Monday, May 17, 1999
Peabody Awards ceremony
CNN senior news analyst Jeff Greenfield acted as emcee for the 58th annual Peabody Awards, presented May 17 in a luncheon ceremony at the Waldorf-Astoria in New York. On hand to accept personal achievement awards were Linda Ellerbee, for her news-for-kids shows on Nickelodeon; Jac Venza, for cultural arts programming; and Robert Halmi Sr., chairman of Hallmark Entertainment.
Other award recipients included Charlayne Hunter-Gault and Christiane Amanpour, honored for their international reporting; David E. Kelley, creator and producer of Ally McBeal and The Practice, both of which won awards; Maria Shriver, for a Dateline NBC segment on welfare-to-work issues; Ken Burns, for a documentary on Frank Lloyd Wright; Pat Mitchell, for CNN’s multipart series The Cold War; and Bill Moyers, for a documentary on campaign finance scandals.
A total of 33 awards recipients were chosen from nearly 1,300 entries.

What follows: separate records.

{"formula": "SiSe2", "sg": "I-42d", "xc": "vdW-DF-C09", "calculated band gap E_g [eV]": 2.60, "observed": "SiSe2 (phase not stated): band gap = 2.4 eV"}
{"formula": "In2CoNiSb2", "sg": "#160", "xc": "N12", "electronic density of states near the Fermi level (within about 0.2 eV) [states/eV per atom]": 0.369}
{"formula": "CsCdTlCl6", "sg": "#149", "case": "-1.5% biaxial strain in the (0001) plane", "xc": "rev-vdW-DF2", "average volume per atom [A^3/atom]": 34.7}
{"formula": "ZnMoN2", "sg": "P63mc", "case": "+3% biaxial strain in the (10-10) plane, other dimensions held", "xc": "PET-MAD-S 1.6 (machine-learned potential)", "elastic strain energy [meV/atom]": 35.38, "mean biaxial stress (tension positive) [GPa]": 17.05}
{"formula": "KTlS3", "sg": "#36", "case": "+3.38% shear strain between [001] and [010]", "xc": "HSE06", "calculated band gap E_g [eV]": 1.77}
{"formula": "CsNaZn2P2", "sg": "P-3m1", "xc": "PBEsol", "formation energy from the elements [eV atom⁻¹]": -0.41}
{"formula": "W5VN6", "sg": "P-6m2", "xc": "rev-vdW-DF2", "electronic density of states near the Fermi level (within about 0.4 eV) [states/eV per atom]": 0.491}
{"formula": "Sn4SSe3", "sg": "#166", "case": "-3.6% uniaxial strain along [1-100]", "xc": "PET-OMAD-S (machine-learned potential)", "lowest ω_opt(Γ) (< 0 if imaginary) [cm^-1]": 20.68}
{"formula": "B20 rhodium monogermanide", "sg": "#198", "xc": "PBEsol", "remark": "doubtful", "electron-phonon interaction constant lambda": 0.140, "mean free path of electrons at 300 K [nm]": 12.17}
{"formula": "Hf3TiN4", "sg": "#139", "xc": "HSE12s", "calculated band gap E_g [eV]": 0.00}
{"formula": "PbClI", "sg": "#156", "xc": "rVV10", "average volume per atom [A^3/atom]": 36.4}
{"formula": "Ca2AlSn3Ge4", "sg": "Cm", "xc": "HSE06", "remark": "doubtful: the cell and its end members may not have kept one structure", "energy of mixing ΔE_mix (reference states: CaAl2Ge2 and CaSn2Ge2, both in space group P-3m1) [meV/atom]": 33.06}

The Peabody Awards are administered by the Grady College of Journalism and Mass Communication.

Major in women’s studies
University Council voted unanimously at its April 29 meeting to establish an undergraduate major in women’s studies. If the proposal is approved-- first by President Michael F. Adams and then the board of regents--UGA will become the first institution in the university system to offer a bachelor’s degree in women’s studies, which has been a program at the university since 1989. Plans call for the women’s studies major to be in place by fall semester 2000.

Higher education leader
The Atlanta Regional Consortium for Higher Education last month released the results of research it sponsored comparing America’s largest urban areas in terms of the cumulative magnitude of higher education.
The report, called “Atlanta in the National Landscape of Higher Education,” looks at the 60 largest metropolitan statistical areas (MSAs) in the United States, ranking each in terms of key higher-education measures. The results document Atlanta’s comparative prominence. For purposes of this study, the University of Georgia was included in the Atlanta MSA.
“Atlanta has a large and diverse mix of academically strong colleges, universities and institutions of higher learning, which makes it a national leader in higher education, and which helps make it one of the ‘hottest’ economic regions in the country,” says Michael Gerber, president of ARCHE.
Atlanta ranked third per capita, behind Boston and New York, in enrollment and degrees conferred, and third behind Boston and Philadelphia in higher-education expenditures. The Atlanta MSA was third in research expenditures, has the fourth-highest number of African-American students and ranked in the top 10 in all disciplines except foreign languages, in which it was 11th.
The full text of the report is available on the ARCHE Web site (www.atlantahighered.org).

Magazine awards
The Georgia Review, the university’s quarterly journal of arts and letters, was a six-time winner when the Magazine Association of Georgia announced its 1998 awards May 7.
The Review took all three prizes in the fiction category, with Mary Clyde’s “Jumping” taking the gold award, Keith Lee Morris’s “Objects Past the Shoreline” earning the silver and Sheri Joseph’s “The Elixir” capturing the bronze.
The Review won two more awards in the best feature writing or reporting category. Paul Zimmer’s “Blind World, Atomic Battlefields” received a gold award, and Sally Fitzgerald’s “Flannery O’Connor: Patterns of Friendship, Patterns of Love” received a silver award.
The sixth award was a silver for general excellence among consumer-paid or controlled magazines.